When you employ staff you must give them a certain amount of time off and pay them for that time. By law, you must give your staff 5.6 weeks of holiday a year – this is their statutory holiday. 

For full-time staff working five days a week this is 5 x 5.6 = 28 days holiday. For staff working six days a week it is capped at 28 days.

For part-time staff the amount of holiday is pro-rated depending on the days they work.  For example, if they work four days week it is 4 x 5.6 = 22.4 days (rounded up to the nearest half day).

Holiday starts to accrue from the moment an employee starts working for you, at a rate of 1/12 their annual entitlement each month. You can choose to give your employees more holiday above the statutory entitlement as part of the package of benefits you offer them.

As you can see, the calculations for how much holiday is owed are relatively straightforward if your staff are full or part-time. Calculating holiday entitlement and pay becomes more complicated when you have staff who work irregular hours or shifts.

How much should you pay employees for holiday?

Your staff will receive normal pay for any annual leave they take, so the amount they are paid is the same as if they were actually working.

Working pattern and pay 

If you have staff who work regular hours and have fixed rates of pay then the amount they receive will be the same as the hours they work. So, for someone who works full-time and takes a week’s holiday they will receive a week’s pay. If they work part-time for three days a week, then they will receive what they ordinarily would for three days’ work.

However, if you have someone who has an irregular working pattern and doesn’t work the same hours each week, then their holiday entitlement and pay will be calculated by taking their average weekly hours over the previous 12 weeks multiplied by their average hourly pay.

Calculating holiday pay in hours

For some staff it might be easier to calculate how much holiday pay they should receive in hours rather than days, for example, where someone works a compressed week and works 37 hours in four days instead of five. It’s also often easier to calculate in hours as they are accrued if a member of staff works very irregular hours or on a casual basis.

In these instances, the 5.6 weeks entitlement a year is equivalent to 12.07% of hours worked during the course of a year.

So, if someone works 15 hours they would be entitled to (12.07/100 x 15 = 1.81 hours = 108.6 minutes).

Confused? Our free online holiday calculator can help - it does the hard work for you and makes calculating holiday a breeze.

Rolled up holiday pay and when it applies

Rolled up holiday pay is when an employer pays holiday pay in the normal pay pack of a worker throughout the time they are working but doesn’t pay them when they are actually on holiday.

However, although some employers still use it, particularly those where staff are required to work during term time and take their breaks in term time holidays, it has now been ruled unlawful after a number of court cases.

The main reason for it no longer being lawful is because it defeats the provision in the EU  Working Time Directive which provides for “paid for” holiday leave.
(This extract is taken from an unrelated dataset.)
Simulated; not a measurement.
{"formula": "KLaO2", "space_group": "R-3m", "property": "electronic permittivity and Born charges", "method": {"name": "HSE06 perturbation theory, with the ions held, on the structure from r²SCAN", "program": "dft", "known_error": "In our tests of HSE06 on 19 crystals without moments, the electronic permittivity was typically 2% from the measured one, and at worst 35% too low."}, "notes": ["The indices and the reflectance, at normal incidence, hold well below the gap and above the vibrations, and the polarisability is by Clausius and Mossotti's relation. A single permittivity is a mean over directions, and the single index and the reflectance follow from the mean electronic permittivity. The principal indices are listed lowest first, and the birefringence is their spread.", "Tensors have x along a and y in the plane of a and b, and a Born tensor is that of the atom at its site's listed position, with a row for each direction of the field.", "The structure's stability wasn't tested in HSE06.", "The remaining notes are on the crystal's structure and ground state.", "The gap in r²SCAN is typically 20 to 30% too narrow, by our tests."], "values": {"electronic_permittivity": 3.3, "refractive_index": 1.82, "principal_refractive_indices": [1.701, 1.871, 1.871], "birefringence": 0.171, "reflectance_below_the_gap": 0.084, "electronic_polarisability_Å3_per_formula_unit": 7.7, "electronic_permittivity_tensor": [[3.5, 0, 0], [0, 3.5, 0], [0, 0, 2.89]], "born_charges_e": [{"site": "K", "mean": 1.17, "tensor": [[1.04, 0, 0], [0, 1.04, 0], [0, 0, 1.44]]}, {"site": "La", "mean": 3.77, "tensor": [[4.42, 0, 0], [0, 4.42, 0], [0, 0, 2.46]]}, {"site": "O", "mean": -2.47, "tensor": [[-2.73, 0, 0], [0, -2.73, 0], [0, 0, -1.95]]}]}, "structure": {"cell": {"a": 3.717, "c": 18.651}, "sites": [["K", "3a", 0, 0, 0], ["La", "3b", 0, 0, 0.5], ["O", "6c", 0, 0, 0.2311]], "relaxed_in": "r²SCAN", "starting_structure": "a measured one from the Crystallography Open Database"}, "ground_state": {"method": "r²SCAN", "program": "dft", "energy_above_hull_meV_per_atom": 0, "magnetic_order": "none"}, "run_times": {"this_property": ["HSE06 single point (4 atoms, 32 k-points): 3 s on 16 vCPUs (AMD EPYC).", "HSE06 DFPT permittivity and Born charges with their ground state (4 atoms, 32 k-points, 32-point k-mesh for the field's response in a reduced basis, 400-point k-mesh for the sum of the electric susceptibility, 48-point k-mesh for the exact exchange in that response): 4.0 min on 16 vCPUs (AMD EPYC).", "Together these used 65 vCPU-minutes."]}}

In one of the most recent cases the European Court of Justice (ECJ) ruled it could still be technically lawful if the system was completely transparent, the holiday pay part was recorded separately to the basic pay on a payslip and if there was provision in place to ensure workers did take their allowance.

So, while the system is technically unlawful, any sums already paid under a transparent scheme could be offset against any claim for unpaid holiday. The ECJ has offered no advice as to how long these “set off” periods will apply so employers may or may not be liable.

The problem with this is if a worker successfully argues breach of the Working Time Directive, they could be entitled to compensation which would mean an employer would effectively have to pay them twice for annual leave.

With that in mind, it is far better for employers to avoid rolled up pay altogether and calculate holiday pay for irregular or casual workers using the average hours worked in the 12-week period prior to holiday being taken. There is online HR software which can help keep track of hours and make the calculations for you.